At the same time, no one explicitly endorses the excision of reading from the curriculum as they would the penny from U.S. currency. We know deep down that reading is something we cannot do without. After all, how will the next generation read stop signs and Instagram posts? Yes, I am being somewhat facetious, but the point remains: society understands that it needs literate citizens to continue to function.

In this blog, I submit three reasons for society to embrace deep reading as both an immensely practical and inescapably moral skill to pass on to the next generation. By “deep reading” I mean more than reading for practical information or to enjoy the latest fan-fare novel. I mean the sort of reading that draws one into deeper opportunities for contemplation, discovery, and renewal. Recently, Dr. Patrick Egan made the compelling case for choosing to read old books over watching the news. This article will dovetail off of his work as it explores different facets of the human experience and how deep reading enhances each of them for the flourishing of society and its members.

Deep Reading is a pathway to creativity. 

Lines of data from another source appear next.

Formula & Case & Theory & Remark & Log10 of the uptake rate on NH-covered TiN over that on SiO2 (250 °C) & Log10 of the uptake rate on NH-covered TiN over that on SiO2 (400 °C) & Log10 of the uptake rate on NH-covered TiN over that on SiO2 (550 °C) \\
\hline
TiN(111), with a full layer of NH in the places of the next N versus amorphous SiO2 with 4.1 OH per nm² & initial uptake of MoCl5 with no inhibitor, precursor partial pressure 10 Pa & transition-state theory on optB88-vdW//r2SCAN+rVV10 (no better than guessing on published processes) & r2SCAN+rVV10 missed its lab check on sticking probabilities; first steps on ideal surfaces, not a film's selectivity; one patch of a glass that a learned potential made; the slab has a lower form; this approach missed its lab check on selectivity; uptake on NH-covered TiN may be too high; uptake on SiO2 may be too low & 0.0 & -0.5 & -0.5 \\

| Formula | Symmetry | Case | Method | Remark | Result | expt. |
|---|---|---|---|---|---|---|
| Li4Cl3Br | Pm-3m, No. 221 | -1.2% biaxial strain in the (001) plane | DFT-PBEsol | - | cell volume per atom 16.9 A^3/atom | - |
| Hg2ZnSe3 | P3m1, No. 156 | at 4 GPa | SOGGA | without LO-TO splitting | highest-frequency Γ mode without LO–TO splitting 236 cm⁻¹ | - |
| Sc2BiSe | R-3m | - | PBEsol+SOC | - | near-Fermi-level density of states (DOS, window half-width ≈ 0.2 eV) 0.544 states/eV per atom; mean Fermi speed 4.240 10⁵ m/s | - |
| LuRu3B2 | P6/mmm, No. 191 | - | DFT (LDA) | - | theoretical Eg 0.00 eV | band gap = 0 eV (a metal, no gap) |
| B1 zirconium(III) nitride | - | +3% uniaxial strain along [111] | TPSS | - | near-Fermi-level density of states (DOS, window half-width ≈ 0.2 eV) 0.333 states/eV per atom; mean Fermi speed 9.815 10⁵ m/s | - |
| scandium orthoniobate | C2/m, No. 12 | - | DFT (LDA) | - | CBM effective mass 0.95 m_0 | - |
| L12 FePd3 | - | - | r2SCAN+rVV10 | - | near-Fermi-level density of states (DOS, window half-width ≈ 0.4 eV) 0.697 states/eV per atom; electron spin polarization in an energy window around EF -45.68 %; max. atomic spin moment ms 3.566 Bohr magnetons | ordered moment = 2.86 μB (for Fe, ordered alloy, neutron diffraction) |
| Au2BrI | P-42_1m, No. 113 | at 0.5 GPa | rVV10 | without LO-TO splitting | highest-frequency Γ mode without LO–TO splitting 215 cm⁻¹ | - |
| AuAg3 | I4/mmm, No. 139 | -3% biaxial strain in the (001) plane, other dimensions held | DFT (r2SCAN) | without LO-TO splitting | highest-frequency Γ mode without LO–TO splitting 183 cm⁻¹ | - |
| TaNiCu2 | P4mm, No. 99 | - | hybrid DFT (HSE06) | - | near-Fermi-level density of states (DOS, window half-width ≈ 0.2 eV) 0.432 states/eV per atom; mean Fermi speed 4.979 10⁵ m/s; shear modulus (VRH average) 41.99 GPa; Hill-averaged Young's modulus 116.1 GPa; elastic stiffness coefficient c11 186.5 GPa; elastic stiffness coefficient c12 165.6 GPa | - |
| In3AlP4 | I-42m, No. 121 | - | DFT-PBEsol | - | shear modulus (VRH average) 35.28 GPa; Hill-averaged Young's modulus 90.90 GPa; elastic stiffness coefficient c11 102.5 GPa; elastic stiffness coefficient c12 56.08 GPa; elastic stiffness coefficient c13 56.04 GPa | - |
| ZnPd2In | Fm-3m, No. 225 | - | r2SCAN+SOC | - | near-Fermi-level density of states (DOS, window half-width ≈ 0.2 eV) 0.350 states/eV per atom | - |
| SrNbNO2 | P4mm | - | DFT-PBEsol | - | cell volume per atom 13.6 A^3/atom | - |
| Cs2TiSe3 | Cmcm, No. 63 | - | LAK | - | theoretical lowest direct band-gap energy E_dir 1.407 eV | - |
| FeRh2In | P4/mmm, No. 123 | at 12 GPa | TASK | - | magnetization M 1.14 Bohr magnetons per atom | - |
| CaBeGe | F-43m | - | DFT-PBEsol | without LO-TO splitting | highest-frequency Γ mode without LO–TO splitting 317 cm⁻¹ | - |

In our technological age, the opportunities for entertainment are endless. With smartphones in pocket and streaming services on the rise, people who claim they are bored are without excuse. Whether we are waiting in line at the grocery store or have an evening to ourselves, never fear, the harvest of Silicon Valley is plentiful.

But what if humans were created for more than entertainment? What if we are actually designed, not to consume, but create? While theologians continue to debate the doctrine of imago dei, certainly one implication is that human beings have the capacity to make new things. God has endowed humans in his likeness with the rational, moral, and social capacities to order, build, program, grow, and build, creating new instances of beauty and order within his creation. 

In My Tech-Wise Life (BakerBooks, 2020), Amy Crouch, the daughter of author Andy Crouch, offers her thoughts growing up in a tech-wise family. As she reflects on boredom and entertainment, Crouch proposes that the cure for boredom is not distraction, but wonder (145). However, in order to experience wonder, we need to be undistracted. We need to experience boredom. It is only when our minds are given the freedom to not be inundated by external forces that it has the time to ponder for itself. This pondering leads to ideas, which in turn generate wonder and discovery.

Reading helps facilitate this process of wonder. Unlike screens, which captivate one’s attention from beginning to end, reading is an activity in which the reader remains in the driver’s seat. The reader can slow down at times to re-read a passage or give an idea more thought. She can pause to consider whether what she is reading is true. These moments of reflection allow the mind to wander and ponder, entering a flow of thinking and creativity. And lest we think that reading enhances creativity only in the humanities, this doctoral student in immunology at the University of Chicago would beg to differ

Deep Reading preserves a free and moral society. 

Behind the excitement about practical disciplines like business and engineering lies a dangerous assumption: contemporary society’s reading ability is “good enough.” We can move beyond the fundamentals of reading and writing because we have mastered them. After all, we live in a country where practically everyone goes to school and graduates “adequately” literate. But is adequacy the proper goal for a skill as foundational as reading?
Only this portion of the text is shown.